1601 South Martin Luther King Blvd.
Tallahassee, Florida 32307
Acclaimed Author Dennis Kimbro to Keynote FAMU Summer 2008 Commencement
TALLAHASSEE, Fla. – Dennis P. Kimbro, Ph.D., acclaimed author and professor, will keynote Florida A&M University’s (FAMU) Summer 2008 commencement scheduled for 6 p.m. Friday, August 8, at the Tallahassee-Leon County Civic Center.
The line of march will commence at 5:40 p.m. and doors will open for the public at 5 p.m.

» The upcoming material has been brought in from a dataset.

crystal, space group, system, theory, surface energy [J/m²]
tetragonal ZrInAl2, I4/mmm, (101) slab, ML-r²SCAN, 1.40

Kimbro has interviewed some of America’s most notable achievers with one question in mind: How can impoverished black Americans pull themselves out of poverty and reach their full potential? Kimbro decided to study, and use as a reference, Napoleon Hill’s bestseller “Think and Grow Rich.” He also developed an open survey to use among black Americans much like Hill did in the 1930s.
Two years later, Kimbro learned from the Napoleon Hill Foundation, that Hill himself had drafted a book in 1970 that explored his same question. After a personal meeting with the president of the foundation, Kimbro was commissioned to update and complete Hill’s original manuscript. The end result was “Think and Grow: A Black Choice,” which delves into the secrets of success contained in the lives of peak performing men and women, and reveals how readers can utilize these keys to make their dreams come true.
He has been awarded the Dale Carnegie Personal Achievement Award, and in 1996 he served as one of the eight national judges for the prestigious Ernst and Young USA Today Entrepreneur of the Year. The National Black MBA Association presented him with the 2005 H. Naylor Fitzhugh Award, emblematic of the top business professor in the nation. Kimbro has been featured on the Today Show and Larry King Live, and in the Wall Street Journal, New York Times and USA Today.
Kimbro is the author of several books including his bestseller “What Keeps Me Standing: A Black Grandmother’s Guide to Peace, Hope and Inspiration.”
Kimbro received his B.A. and M.S. degrees from the University of Oklahoma, and his doctorate from Northwestern University, where he studied wealth and poverty among underdeveloped countries. He is currently a professor at the Clark Atlanta University School of Business Administration. He is married, and is the father to three daughters; Kelli, Kimberli and MacKenzie.